Delta Air Lines' (DAL 0.08%) recent results were intriguing. The stock sold off in the aftermath, and that's understandable, given the disappointing full-year earnings outlook. However, the reasons behind the lowering of guidance might make the stock attractive to investors.

What happened 

First, the bad news. Delta adjusted its full-year earnings and free-cash-flow guidance. The headline numbers for the full-year guidance are as follows:

  • Revenue growth is expected to be above 20%, compared with prior guidance of 17%-20%.
  • The operating margin is expected to be 11.5%, compared to the prior guidance of 12%.
  • Earnings per share is anticipated to come in between $6-$6.25, compared to the prior guidance of $6-$7.
  • Free cash flow is anticipated to be $2 billion, compared to prior guidance of $3 billion.

In summary, it's a tale of revenue outperforming expectations but profit margins and earnings coming in lower than initially expected. While the earnings guidance is within the previous range, the midpoint is about $6.13, notably lower than the midpoint of the prior guidance of $6.50. 

Why earnings and cash-flow guidance was lowered 

The reason for these lowered expectations comes from a combination of higher-than-expected fuel costs and higher-than-expected non-fuel cost per available seat mile (CASM). On the second-quarter earnings call, management guided toward a fuel price of $2.50-$2.70 per gallon and non-fuel CASM to decline by 1%-3% for the third quarter. However, both numbers came in significantly higher than expected, with the price of fuel in the quarter coming in at $2.78 per gallon and non-fuel CASM rising 1.3%.

Moreover, management's guidance for the fourth quarter calls for a fuel price of $2.90-$3.20 and non-fuel CASM growth in the range of 0%-2%.

Revenue growth and costs

Two key takeaways from the company's presentation should make the stock attractive, particularly for those seeking a diversified portfolio. 

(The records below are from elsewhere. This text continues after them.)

P 7.817 9.708 16.923

A slab (Ge55H35PSi57), relaxed in r2SCAN+rVV10 with the first 64 atoms held:
148
Lattice="15.3748 0 0 0 15.3748 0 0 0 25" pbc="T T F"
H 1.922 0.803 6.033
H 5.766 0.766 6
H 9.609 0.803 6.033
H 13.453 0.766 6
H 1.922 3.04 6.033
H 9.609 3.04 6.033
H 5.766 3.078 6
H 13.453 3.078 6
H 1.922 4.647 6.033
H 5.766 4.647 6.033
H 9.609 4.61 6
H 13.453 4.61 6
H 1.922 6.884 6.033
H 5.766 6.884 6.033
H 9.609 6.922 6
H 13.453 6.922 6
H 1.922 8.453 6
H 5.766 8.453 6
H 9.609 8.453 6
H 13.453 8.491 6.033
H 13.453 10.728 6.033
H 1.922 10.765 6
H 5.766 10.765 6
H 9.609 10.765 6
H 1.922 12.335 6.033
H 5.766 12.335 6.033
H 9.609 12.297 6
H 13.453 12.335 6.033
H 1.922 14.571 6.033
H 5.766 14.571 6.033
H 9.609 14.609 6
H 13.453 14.571 6.033
Si 1.922 1.922 7.018
Ge 5.766 1.922 7.018
Si 9.609 1.922 7.018
Ge 13.453 1.922 7.018
Si 1.922 5.766 7.018
Si 5.766 5.766 7.018
Ge 9.609 5.766 7.018
Ge 13.453 5.766 7.018
Ge 1.922 9.609 7.018
Ge 5.766 9.609 7.018
Ge 9.609 9.609 7.018
Si 13.453 9.609 7.018
Si 1.922 13.453 7.018
Si 5.766 13.453 7.018
Ge 9.609 13.453 7.018
Si 13.453 13.453 7.018
Si 0 1.922 8.424
Ge 3.844 1.922 8.424
Si 7.687 1.922 8.424
Ge 11.531 1.922 8.424
Ge 0 5.766 8.424
Si 3.844 5.766 8.424
Ge 7.687 5.766 8.424
Ge 11.531 5.766 8.424
Ge 0 9.609 8.424
Si 3.844 9.609 8.424
Si 7.687 9.609 8.424
Si 11.531 9.609 8.424
Ge 0 13.453 8.424
Ge 3.844 13.453 8.424
Si 7.687 13.453 8.424
Si 11.531 13.453 8.424
Si 15.312 0.029 9.816
Ge 7.672 3.819 9.845
Si 3.896 3.872 9.799
Ge 3.822 7.68 9.808
Ge 7.661 7.711 9.836
Ge 11.566 7.7 9.824
Si 15.357 7.682 9.82
Si 0.004 11.535 9.813
Ge 3.876 11.511 9.825
Si 7.7 11.531 9.765
Si 11.583 11.547 9.756
Si 7.666 15.372 9.802
Ge 15.314 3.817 9.851
Si 11.575 3.855 9.854
Ge 11.521 15.336 9.88
Ge 3.838 15.37 9.883
Si 9.65 11.573 11.035
Si 1.844 0.029 11.147
Ge 1.969 3.813 11.142
Si 1.875 7.715 11.145
Si 9.62 7.678 11.123
Si 1.915 11.512 11.122
Ge 9.637 3.835 11.226
Si 9.533 15.324 11.205
Si 13.454 0.012 11.303
Ge 5.755 3.849 11.34
Si 13.423 3.838 11.328
Ge 5.724 7.677 11.315
Ge 13.492 7.695 11.311
Ge 5.827 11.551 11.276
Ge 13.478 11.554 11.262
Ge 5.795 15.353 11.343
Si 9.739 9.642 12.283
Si 1.913 1.896 12.523
Si 9.575 1.864 12.546
Ge 1.904 5.785 12.536
Si 1.939 9.628 12.471
Ge 1.896 13.449 12.496
Si 9.515 13.375 12.522
Ge 9.587 5.836 12.619
Si 13.422 1.923 12.701
Ge 5.737 9.62 12.738
Si 13.547 9.635 12.7
Si 13.496 13.484 12.705
Ge 5.711 1.915 12.827
Ge 13.453 5.752 12.816
Ge 5.764 5.783 12.85
Ge 5.807 13.421 12.861
Si 7.924 9.647 13.658
Ge 11.5 9.589 13.902
Ge 0.032 1.876 14.041
Si 0.131 9.552 13.993
Si 3.709 9.703 14.044
Ge 11.45 13.408 13.96
Ge 7.774 1.781 14.146
Si 3.673 1.994 14.085
Ge 11.45 2.068 14.083
Si 0.083 5.924 14.127
Si 3.733 13.272 14.08
Si 0.04 13.578 14.079
Ge 3.745 5.633 14.215
Ge 11.42 5.744 14.205
Si 7.824 13.396 14.209
Ge 7.733 5.966 14.32
Si 2.81 7.702 14.82
Si 0.958 11.575 14.778
Ge 10.494 0.019 14.922
Si 0.945 3.902 14.85
Ge 2.844 15.305 14.887
Ge 8.734 3.854 15.037
Si 8.404 11.286 15.232
Si 10.86 7.788 15.301
Si 8.485 8.098 15.295
Ge 10.825 11.463 15.267
Si 0.582 7.779 15.522
Si 8.223 15.273 15.636
Ge 0.464 0.008 15.693
Si 11.035 3.853 15.665
Ge 3.228 11.487 15.667
Ge 3.201 3.743 15.754
H 11.414 7.956 16.676
P 7.539 9.69 16.703
H 11.443 11.449 16.672
H 8.378 9.722 17.853

F 6.632 6.801 -10.043
F 3.778 8.81 -10.008
F 8.917 11.185 -9.253
F 6.7 9.624 -9.227
Cs 2.599 7.801 -7.216
Cs 7.849 7.867 -7.212
H 10.42 10.467 -7.226
Cs 12.948 12.941 -7.21
F 4.412 3.703 -5.203
F 9.611 3.681 -5.241
F 0.784 6.685 -5.223
F 5.996 6.722 -5.237
F 11.207 6.695 -5.195
F 4.424 8.922 -5.233
F 9.647 8.897 -5.198
F 11.174 11.904 -5.181
F 1.587 3.779 -4.389
F 6.801 3.777 -4.379
F 3.603 6.63 -4.41
F 8.813 6.629 -4.372
F 1.595 8.988 -4.426
F 6.816 9 -4.403
F 12.024 8.987 -4.386
U 5.195 2.601 -3.585
Li 2.604 5.221 -3.61
Li 7.802 5.202 -3.606
U 5.204 7.816 -3.627
U 10.418 7.808 -3.589
Li 7.81 10.408 -3.597
F 4.01 4.216 -2.818
F 9.235 4.203 -2.837
F 1.176 6.196 -2.829
F 6.378 6.211 -2.833
F 11.6 6.196 -2.809
F 4.025 9.425 -2.841
F 9.238 9.415 -2.814
F 4.082 1.821 -1.983
F 1.097 3.389 -2.009
F 6.286 3.398 -1.975
F 4.1 7.049 -2.025
F 9.331 7.03 -1.97
F 14.527 7.037 -1.996
F 6.311 8.604 -2.017
F 11.535 8.595 -1.994
Cs 10.469 5.146 -0.005
Cs 5.135 5.258 -0.006
F 8.584 4.11 2.008
F 7.023 6.297 2.006
F 6.214 4.034 2.839
F 11.394 4.025 2.837
Li 5.18 2.582 3.603
U 7.807 5.208 3.609
F 8.981 3.615 4.387

One F vacancy (Cs5F39Li5U5, charge +1), loosely relaxed in r2SCAN:
54
Lattice="7.8074 2.6025 -7.2137 -2.6025 7.8074 -7.2137 7.8074 2.6025 7.2137" pbc="T T T"
F 6.19 9.15 -11.694
U 7.791 10.344 -10.88
Li 5.03 7.934 -10.822
F 6.516 6.967 -9.936
F 3.648 8.821 -9.924
F 6.611 9.627 -9.303
F 8.95 11.015 -9.263
Cs 2.587 7.851 -7.226
Cs 7.866 8.039 -7.15
Cs 12.937 12.893 -7.18
F 9.596 3.628 -5.267
F 0.821 6.619 -5.239
F 6.037 6.754 -5.206
F 9.809 8.91 -5.169
F 4.409 9.024 -5.201
F 4.292 3.767 -5.132
F 11.353 6.589 -5.109
F 11.21 11.882 -5.098
F 6.854 9.067 -4.527
F 8.894 6.638 -4.419
F 3.638 6.702 -4.404
F 1.586 8.936 -4.438
F 1.591 3.571 -4.258
F 6.711 3.796 -4.344
F 12.175 8.9 -4.344
Li 2.65 5.261 -3.69
U 5.1 2.617 -3.575
Li 7.818 5.23 -3.631
U 10.507 7.744 -3.562
U 5.255 7.896 -3.637
Li 7.934 10.35 -3.616
F 9.3 4.204 -2.88
F 1.072 6.019 -2.879
F 6.438 6.32 -2.8
F 9.286 9.326 -2.788
F 4.059 9.492 -2.81
F 3.915 4.207 -2.731
F 11.733 6.167 -2.726
F 3.865 1.735 -2.123
F 6.42 8.798 -2.134
F 6.179 3.388 -1.958
F 9.388 6.918 -2
F 4.157 7.126 -2.021
F 11.59 8.586 -1.977
F 14.414 7.09 -1.89
F 0.99 3.285 -1.756
Cs 10.508 5.091 -0.052
Cs 5.119 5.298 -0.009
F 7.109 6.283 2.059
F 11.39 3.995 2.688
F 6.434 4.016 2.815
Li 5.216 2.543 3.495
F 8.87 3.705 3.797
U 7.675 5.382 3.828

One F vacancy (Cs5F39Li5U5, atomic moments summing to 1 μB), loosely relaxed in r2SCAN:
54
Lattice="7.8074 2.6025 -7.2137 -2.6025 7.8074 -7.2137 7.8074 2.6025 7.2137" pbc="T T T"
F 6.296 9.292 -11.781
U 7.888 10.389 -10.81
Li 5.377 8.036 -10.702
F 6.698 6.82 -10.04
F 3.822 8.886 -9.965
F 6.631 9.438 -9.378
F 8.845 11.146 -9.104
Cs 7.856 2.725 -7.219
Cs 7.817 7.833 -7.22
Cs 2.623 7.891 -7.197
F 4.434 3.69 -5.264
F 10.888 6.768 -5.329
F 9.813 3.775 -5.183
F 4.518 8.873 -5.194
F 9.542 8.972 -5.181
F 11.254 11.869 -5.168
F 0.936 6.659 -5.147
F 6.239 6.64 -5.005
F 6.827 3.791 -4.491
F 1.609 3.802 -4.425
F 3.741 6.59 -4.449
F 1.758 8.926 -4.262
F 6.862 8.989 -4.338
F 12.133 9.08 -4.066
Li 2.624 5.244 -3.678
U 5.223 2.632 -3.641
U 10.445 7.897 -3.592
Li 7.85 10.415 -3.585
U 5.258 7.803 -3.543
F 8.765 6.674 -3.295
Li 7.6 4.993 -3.234
F 4.059 4.25 -2.875
F 11.575 6.137 -2.911
F 9.203 4.082 -2.773
F 1.228 6.184 -2.751
F 4.138 9.474 -2.798
F 9.22 9.483 -2.683
F 6.254 6.157 -2.581
F 6.416 3.537 -2.11
F 14.43 6.984 -2.131
F 4.142 1.92 -1.991
F 1.109 3.32 -2.025
F 3.987 7.1 -2.026
F 6.372 8.577 -1.935
F 10.961 8.108 -1.488
Cs 10.347 5.475 -0.124
Cs 5.047 5.187 0.013
F 8.635 4.125 1.935
F 7.009 6.329 1.959
F 6.206 4.02 2.688
F 11.429 4.041 2.832
U 7.812 5.201 3.541
Li 5.299 2.656 3.675
F 8.961 3.574 4.339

First, management raised its full-year revenue guidance (see headline data above). Delta continues to see strength in its bookings, led by demand for its premium products, which significantly outstripped the main cabin in the quarter. Delta President Glen Hauenstein said on the earnings call, "Domestic paid load factor in our first-class cabins was a record as we continue to advance our premium merchandising and upsell capabilities."

The focus on premium travelers has differentiated Delta from some of the pressures budget airlines have faced recently.

An airline passenger.

Image source: Getty Images.

Second, the fuel and non-fuel CASM cost increases came from some factors that may prove temporary. It's tough to predict where the price of oil will be in the future, and buying a stock like Delta will interest investors who already have energy stocks in their portfolios, not least to act as a form of hedge. Just as fuel prices moving higher added $400 million in extra costs to Delta's second half, lower fuel prices could take costs out.

Turning to the elevated non-fuel CASM costs, it came down more than expected maintenance costs, which management broke out into three buckets on the earnings call:

  • Investment in "fleet health" intended to improve operationally
  • "Expanded work scope" on its Boeing 757 planes, an old airplane that's still part of Delta's fleet 
  • Ongoing supply chain issues that are impacting productivity 

Here again, these issues could prove temporary. There's nothing wrong with investing in Delta's fleet, especially if it improves reliability when other airlines are receiving criticism for canceled flights. Moreover, the increased work on the 757s might not be a lasting issue, and the supply chain issues (which have impacted the whole industry) are slowly improving. 

Why Delta is attractive for investors 

Delta will interest you if you're looking to take advantage of potential lower oil prices and the prospects of an improving supply chain, which will benefit margins in the aerospace industry in the future. 

There's always the question of whether higher interest rates will choke off demand and make it hard to pass on increased costs. Still, the fact that Delta raised its revenue guidance and is doing well with premium customers suggests the recovery has legs. As such, Delta stock will suit investors looking to hedge a portfolio rich in energy stocks.